MUMBAI (Reuters) - The Sensex fell more than 1.5 percent on Friday after a surprise rate hike by the Reserve Bank of India (RBI) led to a slide in rate sensitive stocks such as banking and auto.
RBI Governor Raghuram Rajan surprised markets in his maiden policy review on Friday by raising interest rates to ward off rising inflation, while scaling back some of the emergency measures put in place to support the ailing rupee.
The NSE banking index fell 4.14 percent, wiping off most of Thursday's gains when banks rallied on the U.S. Federal Reserve's unexpected decision to not scale back its $85 billion-a-month bond purchases.

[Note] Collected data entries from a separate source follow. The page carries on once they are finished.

Within ML-r2SCAN+rVV10, Ag2AlGeTe4 (space group I-42m) is found to have a real part of the dielectric function at 633 nm of 7.9.
NiPd3O4 (space group Pmna) was studied in ML-r2SCAN+U, where its vibrational free energy at 298 K equals 39 meV per atom.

Machine-learning estimates for possibly hypothetical materials.

- Hf (space group P63/mmc, no. 194), P in dilute solid solution: ML-DFT (r2SCAN) heat of solution ΔH_sol from the pure element -0.8 eV
- Zr (space group P6/mmm, no. 191), La in dilute solid solution: ML-DFT (r2SCAN) heat of solution ΔH_sol from the pure element 0.7 eV
- fcc Zn, Sb in dilute solid solution: ML-DFT (r2SCAN) heat of solution ΔH_sol from the pure element 1.0 eV
- Mg (space group Fm-3m, no. 225), Pd in dilute solid solution: ML-DFT (r2SCAN) heat of solution ΔH_sol from the pure element -1.3 eV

"What's clear now is that Raghuram Rajan is very focused on containing inflation and currency, and that means high interest rates until we see prices coming down and a greater fiscal discipline," said Aneesh Srivastava, Chief Investment Officer, of IDBI Federal Life Insurance.
Rajan, who took office early this month amid India's worst economic crisis since 1991, increased the RBI's policy repo rate by 25 basis points (bps) to 7.50 percent, defying widespread forecasts that he would leave the rate on hold to bolster a sluggish economy, choosing to focus on containing the rising food prices.
The Sensex ended 1.85 percent lower at 20263.71, while the Nifty closed down 1.69 percent at 6012.10.
Among large cap banks, ICICI Bank Ltd(ICBK.NS) fell 4.73 percent, while shares of Punjab National Bank(PNBK.NS) dropped 7.41 percent.
Shares in two smaller lenders, Dena Bank(DENA.NS) and Vijaya Bank(VJBK.NS), added to their losses after the National Stock Exchange excluded them from its derivatives segment.
Stock prices of other companies that stand to lose in a high-interest rate environment also took a hit.
Automakers fell, with Tata Motors(TAMO.NS) closing 3.08 percent lower, Hero MotoCorp Ltd(HROM.NS) falling 2.84 percent and Bajaj Auto Ltd(BAJA.NS) falling 2.96 percent.
Shares in top consumer goods maker Hindustan Unilever Ltd(HLL.NS) closed 3.92 percent lower on worries that its sales volume growth may decelerate for the July-September quarter, several dealers said.